International Journal of Computer Applications |
Foundation of Computer Science (FCS), NY, USA |
Volume 86 - Number 4 |
Year of Publication: 2014 |
Authors: Nikesh Hadke, Psashant Indurkar, Ravindra Kadam |
10.5120/14974-3170 |
Nikesh Hadke, Psashant Indurkar, Ravindra Kadam . Design of 0.13um CMOS Low Voltage Rail to Rail Fully Differential Operational Amplifier – Review. International Journal of Computer Applications. 86, 4 ( January 2014), 28-31. DOI=10.5120/14974-3170
An operational amplifier is one of the most commonly used components in analog and digital circuit designs. Low voltage and low power operational amplifier design has become an increasingly interesting subject as many applications switch to portable battery powered operations. The need for design techniques to allow amplifiers to maintain an acceptable level of performance when the supply voltages are decreased is immense. One of the most important features in low voltage amplifier designs is ensuring that the amplifier maintains constant behavior in the presence of rail-to-rail input common mode variations while providing a rail-to-rail output to maximize signal-to-noise ratio. As the supply voltage to a standard CMOS op-amp is reduced, the input common mode range and the output swing get reduced drastically. Special circuits have to be used to raise them up to rail-to-rail supply voltage.
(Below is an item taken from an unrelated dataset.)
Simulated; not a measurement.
{"property": "binding of a point defect to a dislocation", "host": "SiC", "host_structure": "4H", "dislocation": "basal 90° Shockley partial", "burgers_vector": "1/3⟨1-100⟩, 1.78 Å long", "line": "⟨11-20⟩", "glide_plane": "(0001)", "core": "Si core", "form": "glide set, with the double-period reconstruction", "defect": "P in place of Si", "series": ["Substitutes for Si, and its vacancy, at the basal 90° Shockley partial (Si core; double period) in 4H-SiC, by defect", "P in place of Si at the dislocations of 4H-SiC, by dislocation"], "definition": "The defect's energy in the perfect crystal less that at its best place found at the core, each over the same cell without it, so that a positive value means attraction. The defect is defined by the atoms added and removed, and may take any shape. The main value has the Fermi level at the middle of each method's own gap, and on each side the charge that HSE06 makes stable there, among those found. The cores' own bands keep their filling.", "cell": "A periodic cell of 896 atoms, 12.3 Å long along the line, has two straight dislocations of opposite sign, joined by a ribbon of single Shockley stacking fault. Each lies 19 Å from the nearest other, and the cell was strained to cancel its mean stress, except along the line. The two cores are chemically unlike. One dislocation takes the defect.", "method": "Plane-wave PAW DFT in our DFT code, at 0 K, with no vibrations or spin–orbit coupling. Every run has a cutoff of 330 eV (the middle of its fade, and below the program's default for many elements) and Gaussian smearing of 0.01 eV. r²SCAN relaxed the structures, at its own lattice. The values in HSE06 and a dielectric-dependent r²SCAN hybrid (15.1% exact exchange, which is 1/ε∞ in r²SCAN) are single points on those. Each supercell's energy follows our DFT code's search for lower electronic states, magnetic ones included. The reference is a perfect supercell of 896 atoms with the same length along the line. Forces are under 0.02 eV/Å, at the k-point (¼, ¼, ¼). Charged cells have Kumagai and Oba's correction, with r²SCAN's static permittivity (a mean of 10.0), and the two cells are aligned by the potential at the atoms farthest from the cores. A charge counts only where our own test finds its carriers bound to the defect, and not spread through the cell or along a core. A carrier that only a hybrid's own relaxation would trap is missed.", "search": "At the core the learned potential PET-MAD made 64 relaxations, from unlike sites and from random leaps. At each charge of the main search another learned potential relaxed 42 starts. DFT relaxed 12 structures: the lowest of those and some sites picked for their strain or bonding, and at other charges its own lowest and some with a bond opened. The perfect crystal was searched likewise, with 6 in DFT.", "known_errors": "This kind of calculation missed its small check against measurements. In Si, r²SCAN binds neutral O 44% and neutral B 90% more strongly than measured, and neutral Au 53% more weakly, though measurements average over sites. A weaker check of sites, mostly against images of nitride alloys, passed with 9 of 10: in eight cases in GaN, AlN and diamond (four from one experiment) r²SCAN puts the solute on the observed side of the core, as its size alone would, and in GaN it picks the dislocation that gathers more Al, but not the one that gathers more Mg. Binding energies in other hosts, and the charge levels, are unchecked. In 15 repeats, a cell with 1.8 times the atoms changed r²SCAN's binding by 0.025 eV (3%) on average, and by up to 0.08 eV (20%) for a charged dopant in GaAs. In 5, a longer line changed it by 0.016 eV (1%) on average. In 29 random cases, two searches from different seeds, one twice as wide and neither with exchanges of atoms, gave main values within 0.05 eV in 25. For a vacancy and an interstitial in SiC they differed by 0.6 and 0.7 eV (19 and 66%). In 6 cases the energy at some charge differed by over 0.1 eV, so the other charges and the levels are less sure. On 16 bindings in Si, Ge, SiC, GaN, GaAs and CdTe, r²SCAN in VASP differed by 0.02 eV (2%) on average, and by at most 0.07 eV (5%). In 48 tests of r²SCAN, PBEsol and RPBE on small cells, these settings gave forces within 0.5% of those at 600 eV with the default cores.", "charge": {"at_the_core": 1, "in_the_perfect_crystal": 1}, "binding_energy_eV": {"r²SCAN": 0.75, "HSE06": 0.7, "dielectric-dependent r²SCAN hybrid": 0.76}, "agreement": "All find attraction. They span 0.06 eV, or 8% of their mean size.", "second_code": {"about": "r²SCAN single points on the same structures and k-points, in VASP at 520 eV with its own PAW files and from the same starting moments, with the charge +1 on both sides.", "binding_eV": {"VASP": 0.73, "our DFT code": 0.75}}, "by_charge": {"+2": {"r²SCAN at the core": "3 C at 1.80–1.85 Å, 1.0 μB, but not stable while the clean core is neutral, so the core itself may hold these carriers", "r²SCAN in the perfect crystal": "not calculated"}, "+1": {"r²SCAN at the core": "3 C at 1.80–1.85 Å, 0.0 μB", "r²SCAN in the perfect crystal": "4 C at 1.82 Å, 0.0 μB", "binding_eV": {"r²SCAN": 0.75, "HSE06": 0.7}}, "0": {"r²SCAN at the core": "3 C at 1.82–1.91 Å, 1.0 μB", "r²SCAN in the perfect crystal": "leaves electrons in a band"}, "−1": {"r²SCAN at the core": "leaves electrons in a band", "r²SCAN in the perfect crystal": "leaves electrons in a band"}}, "charge_levels": {"about": "Transitions between the charges that count, in eV above the perfect crystal's valence edge, so with no shallow, hydrogen-like ones. HSE06 has only the charges that r²SCAN makes stable in or near its gap, at the core or in the crystal. The core's are given only within the window in which the clean core stays neutral, as judged by the clean array's bands and by opening a bond to trap two carriers.", "r²SCAN": {"crystal's_gap": 2.61, "in_the_perfect_crystal": "none found", "window": [0.48, 2.4], "at_the_core": {"+1/0": 2.32}, "binding_eV_with_the_Fermi_level_at_the_window's_ends": [0.75, 0.83]}, "HSE06": {"crystal's_gap": 3.14, "in_the_perfect_crystal": "none found", "window": [0.6, 2.91], "at_the_core": {"+1/0": 2.79}, "binding_eV_with_the_Fermi_level_at_the_window's_ends": [0.7, 0.82]}}, "by_place": {"about": "r²SCAN's binding at each unlike place that it relaxed, with the charge +1 there and in the perfect crystal.", "columns": ["x from the core's middle (Å)", "y", "the clean site's volume (% over the crystal's)", "nearest atoms", "binding (eV)"], "rows": [[2.5, 0.6, 12.3, "3 C at 1.80–1.85 Å", 0.75], [-2.4, 0.6, 14.5, "3 C at 1.80–1.85 Å", 0.69], [0.4, 0.7, 11.1, "3 C at 1.80–1.84 Å", 0.63], [1.8, 3.1, -5.3, "4 C at 1.79–1.81 Å", 0.26], [5.4, 10.5, 0.2, "4 C at 1.82 Å", 0.01, "between the dislocations"]]}, "structures_in_r²SCAN": {"about": "Of the main states. Atoms are given in Å from the guest, with z along the line, and at the core y normal to (0001). The crystal's nearest neighbours are 1.89 Å apart.", "clean_core": {"period_ang": 6.16, "in_6.16_ang_of_line": {"rings_of_3_4_5_or_7_atoms": {"5": 4, "7": 8}, "atoms_without_their_four_usual_neighbours": {"Si bonded to 3 C and 1 Si": 4}}, "shortest_and_longest_bonds_ang": {"Si–C": [1.83, 2.04], "Si–Si": [2.33, 2.33]}, "least_and_greatest_bond_angle_deg": [94, 134]}, "at_the_core": {"ang_from_the_core's_middle": 2.6, "side": "the extra half-plane's (compressed)", "clean_site's_Voronoi_volume_percent_over_the_crystal's": 12.3, "clean_site's_neighbours": {"C": 3, "Si": 1}, "electron's_potential_energy_at_the_clean_site_over_the_far_atoms'_eV": 0.47, "nearest_atoms": "3 C at 1.80–1.85 Å", "ang_off_its_site": 0.02, "host_atoms_that_moved_over_0.3_bonds": 0, "Lowdin_charge_e": 0.92, "moment_added_to_the_cell_muB": 0.0, "charge_correction_eV": 0.07, "atoms": ["P 0.00 0.00 0.00", "C 0.84 -0.76 -1.40", "C 0.18 1.79 0.14", "C 0.66 -0.74 1.56", "Si -2.11 0.01 -1.03", "Si -0.68 2.45 -1.40", "Si -0.03 -0.14 -2.96", "Si 2.62 -0.17 -1.41", "Si -0.70 2.39 1.72", "Si 0.44 -2.67 -1.39", "Si 2.56 -0.17 1.65", "Si 1.95 2.38 0.15", "C -3.04 -0.78 0.33", "Si 0.41 -2.67 1.65", "Si -0.05 -0.15 3.21", "C -0.63 -3.18 0.13", "C -2.42 1.81 -1.31", "C -1.79 -0.79 -2.71"]}, "in_the_perfect_crystal": {"nearest_atoms": "4 C at 1.82 Å", "ang_off_its_site": 0.0, "host_atoms_that_moved_over_0.3_bonds": 0, "Lowdin_charge_e": 1.3, "moment_added_to_the_cell_muB": 0.0, "charge_correction_eV": 0.07, "atoms": ["P 0.00 0.00 0.00", "C -1.71 -0.61 0.00", "C 0.86 -0.61 1.49", "C 0.86 -0.61 -1.49", "C 0.00 1.82 0.00", "Si -2.66 0.01 1.55", "Si 2.68 0.01 1.53", "Si -2.66 0.01 -1.55", "Si 2.68 0.01 -1.53", "Si -0.01 0.01 3.08", "Si -0.01 0.01 -3.08", "Si -0.90 2.51 1.55", "Si -0.90 2.51 -1.55", "Si 1.80 2.51 0.00", "Si -1.77 -2.54 0.00", "Si 0.88 -2.54 -1.53", "Si 0.88 -2.54 1.53", "C 0.00 -3.16 0.00"]}}, "run_times": ["r²SCAN relaxation of the host alone in the dipole's cell, with a search for lower electronic states, in our DFT code (896 atoms): 516 s on 32 vCPUs (AMD EPYC).", "a search of a defect's sites and shapes, with the learned potential PET-MAD, 2 runs (896 atoms): 225 to 293 s each on 16 vCPUs (AMD EPYC).", "r²SCAN relaxation of the defect in the dipole's cell, with a search for lower electronic states, in our DFT code, 12 runs (896 atoms): 612 to 4,637 s each on 32 vCPUs (AMD EPYC).", "relaxations with a learned potential, and not DFT, 7 runs (896 atoms): 9 to 13 s each on one shared H100.", "HSE06 single point of the defect in the dipole's cell, with a search for lower electronic states, in our DFT code (896 atoms): 70 s on one H100.", "HSE06 single point of the host alone in the dipole's cell, with a search for lower electronic states, in our DFT code (896 atoms): 58 s on one H200.", "HSE06 single point of the defect in the dipole's cell, with a search for lower electronic states, in our DFT code, 2 runs (896 atoms): 56 to 65 s each on one H200.", "r²SCAN relaxation of carriers that the clean core traps, in the dipole's cell, with a search for lower electronic states, in our DFT code, 2 runs (896 atoms): 600 to 648 s each on 32 vCPUs (AMD EPYC).", "HSE06 single point of carriers that the clean core traps, in the dipole's cell, with a search for lower electronic states, in our DFT code (896 atoms): 62 s on one H200.", "dielectric-dependent r²SCAN hybrid single point of the defect in the dipole's cell, with a search for lower electronic states, in our DFT code (896 atoms): 87 s on one H200.", "dielectric-dependent r²SCAN hybrid single point of the host alone in the dipole's cell, with a search for lower electronic states, in our DFT code (896 atoms): 86 s on one H100.", "r²SCAN relaxation of the host alone in the perfect supercell, with a search for lower electronic states, in our DFT code (896 atoms): 455 s on 32 vCPUs (AMD EPYC).", "r²SCAN relaxation of the defect in the perfect supercell, with a search for lower electronic states, in our DFT code, 6 runs (896 atoms): 683 to 2,020 s each on 32 vCPUs (AMD EPYC).", "HSE06 single point of the defect in the perfect supercell, with a search for lower electronic states, in our DFT code (896 atoms): 58 s on one H200.", "HSE06 single point of the host alone in the perfect supercell, with a search for lower electronic states, in our DFT code (896 atoms): 61 s on one H200.", "dielectric-dependent r²SCAN hybrid single point of the defect in the perfect supercell, with a search for lower electronic states, in our DFT code (896 atoms): 80 s on one H200.", "dielectric-dependent r²SCAN hybrid single point of the host alone in the perfect supercell, with a search for lower electronic states, in our DFT code (896 atoms): 88 s on one H100."]}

In this work we propose a design of a low-voltage CMOS rail-to-rail folded cascode operational amplifier to be realized in a standard 130 nm CMOS technology with 1. 2V supply voltage and consumes power less than 400uW. A two stage miller compensated folded cascode op-amp has a UGB >10MHz and achieves a gain >80dB over almost full range of the common mode input voltage.